WebApp Sec mailing list archives

Re: Auditing user session activity


From: Antonio Varni <antonio.varni () gmail com>
Date: Fri, 8 Oct 2004 11:35:02 -0700

As long as you are ok with your session information leaking out
through the referrer field after the user clicks off site.


On Wed, 06 Oct 2004 13:04:46 +0300, tie <tie () ankh morp org> wrote:
Hi Jeffrey,

The easiest way for you to go would be to start using URL (i.e. not
cookie based) sessions. In this way, you will have the Session ID track
inside your web server log file.

Then, in your login script you will just have to record username and
SID, upon successful login.

In this way, you can match the lines from the web server log against the
usernames recorded by your  login script.

Regards,
tie



Koniszewski, Jeffrey wrote:

We are being asked by our customers to audit session activity so that customers can answer the question, "Who is 
doing what?". Our current implementation for this is to write audit records to the database. However, I am having 
some second thoughts about this. This requires a database hit for every non static URL access to the system. I'm not 
sure of the overall runtime performance impact. Further, for enterprise class customers the audit records are likely 
to exceed 2G per month. This creates a lot of data cleanup to manage. In addition, reporting on this data may 
require a lot of overhead from the system. Any thoughts on likely retention policies for such audit data?
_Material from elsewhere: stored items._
Surrogate-model predictions

compound & symmetry & system & method & remark & result \\
\hline
wurtzite GaN & P63mc & complex of C replacing a N atom and a Na_i interstitial & estimated HSE06 & shallow levels aren't counted & +1/0 charge-state transition energy above the VBM 0.33 eV \\
Hf0.5Zr0.5O2 in hafnia's polar orthorhombic form, with Hf and Zr in alternate (001) planes & - & Ta on Hf's site next to Ta on Hf's site & ML-predicted HSE06 & shallow levels aren't counted & transition level above valence band (-4/-6) 5.55 eV \\
beta-Ga2O3 & C2/m & Nb_Ga-Co_i pair & ML-estimated HSE06 & shallow levels aren't counted & transition level above valence band (+2/+1) 3.03 eV \\
4H-SiC & - & Be on C's site next to Mg on Si's site & ML-HSE06 & shallow levels aren't counted & energy of the +1/0 transition above the valence band top 0.42 eV \\
wurtzite AlN & - & Te on the N sublattice adjacent to the Y-on-Al substitution & surrogate HSE06 & shallow levels aren't counted & (+1/0) level measured from the valence band maximum 5.05 eV \\
monoclinic HfO2 & P21/c & one Be atom in an interstitial position adjacent to C at a site normally held by O & estimated HSE06 & shallow levels aren't counted & 0/-2 thermodynamic level (from VBM) 5.26 eV \\
hexagonal BN & - & nearest-neighbour pair of H at an interstitial site and substitutional I on the N site & ML-HSE06 & shallow levels aren't counted & E(+3/+1) − E_VBM 0.58 eV \\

Surrogate-model predictions

Task: estimate the ML-HSE06 result for a complex of lanthanum on a lattice site and gold on a lattice site in Si.
Answer: binding energy (positive if they attract) (Au_Si(0) + La_Si(-1) → Au_Si–La_Si(-1)) 1.62 eV

Q: What does ML-HSE06 give for Cu on Hf's site next to interstitial H in monoclinic HfO2 in P21/c?
A: The binding energy (positive if they attract) (Cu_Hf(-3) + H_i(-1) → Cu_Hf–H_i(-4)) is -0.16 eV.

Task: estimate the ML-predicted HSE06 result for a complex of the oxygen self-interstitial and sodium substituting for gallium in beta-Ga2O3 (remark: shallow levels aren't counted).
Answer: transition level above valence band (-2/-4) 3.91 eV

Task: estimate the ML-HSE06 result for a complex of zirconium substituting for aluminum and iodine substituting for oxygen in sapphire (Al2O3) (remark: shallow levels aren't counted).
Answer: transition level above valence band (0/-1) 7.34 eV

Q: What does ML-estimated HSE06 give for a complex of an interstitial copper atom and hafnium substituting for zirconium in baddeleyite (O2Zr)?
A: The binding energy (positive if they attract) (between neutral defects) is 0.05 eV.

Task: estimate the ML-predicted HSE06 result for a complex of hafnium substituting for silicon and arsenic substituting for oxygen in low quartz (O2Si) (remark: shallow levels aren't counted).
Answer: transition level above valence band (+4/+3) 0.73 eV

Task: estimate the estimated r²SCAN result for migration of the Ba_Si–V_Si pair in orthorhombic Si2Ti in Fddd (C54).
Answer: migration barrier 1.93 eV

Task: estimate the surrogate HSE06 result for a complex of niobium substituting for aluminum and a nitrogen-on-aluminum antisite defect in AlN.
Answer: binding energy (positive if they attract) (N_Al(0) + Nb_Al(+2) → N_Al–Nb_Al(+2)) 1.07 eV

Users must log in to our application and we maintain session state. We do integrate with Single Sign On products 
like Netegrity.

I am rolling around a couple of ideas:

One is that session audit is not a primary application problem and not application data. Can this capability 
(session audit) be delivered by an external application (IDS?, SSO product?) that is dedicated to do this type of 
work. Then the customers that want the capability install it, probably get a more professional implementation, and 
use it for other applications as well. What security applications can provide this type of audit? Web server logs 
can provide URL access information but don't know users. It seems that whatever writes the audit would need to 
manage user logon as well to be able to associate the user with the activity.

The second idea is,  would I be better off using a file for the audit information? This introduces a bunch of file 
management headaches in a multiserver system but takes a load off the database, which is already our bottleneck.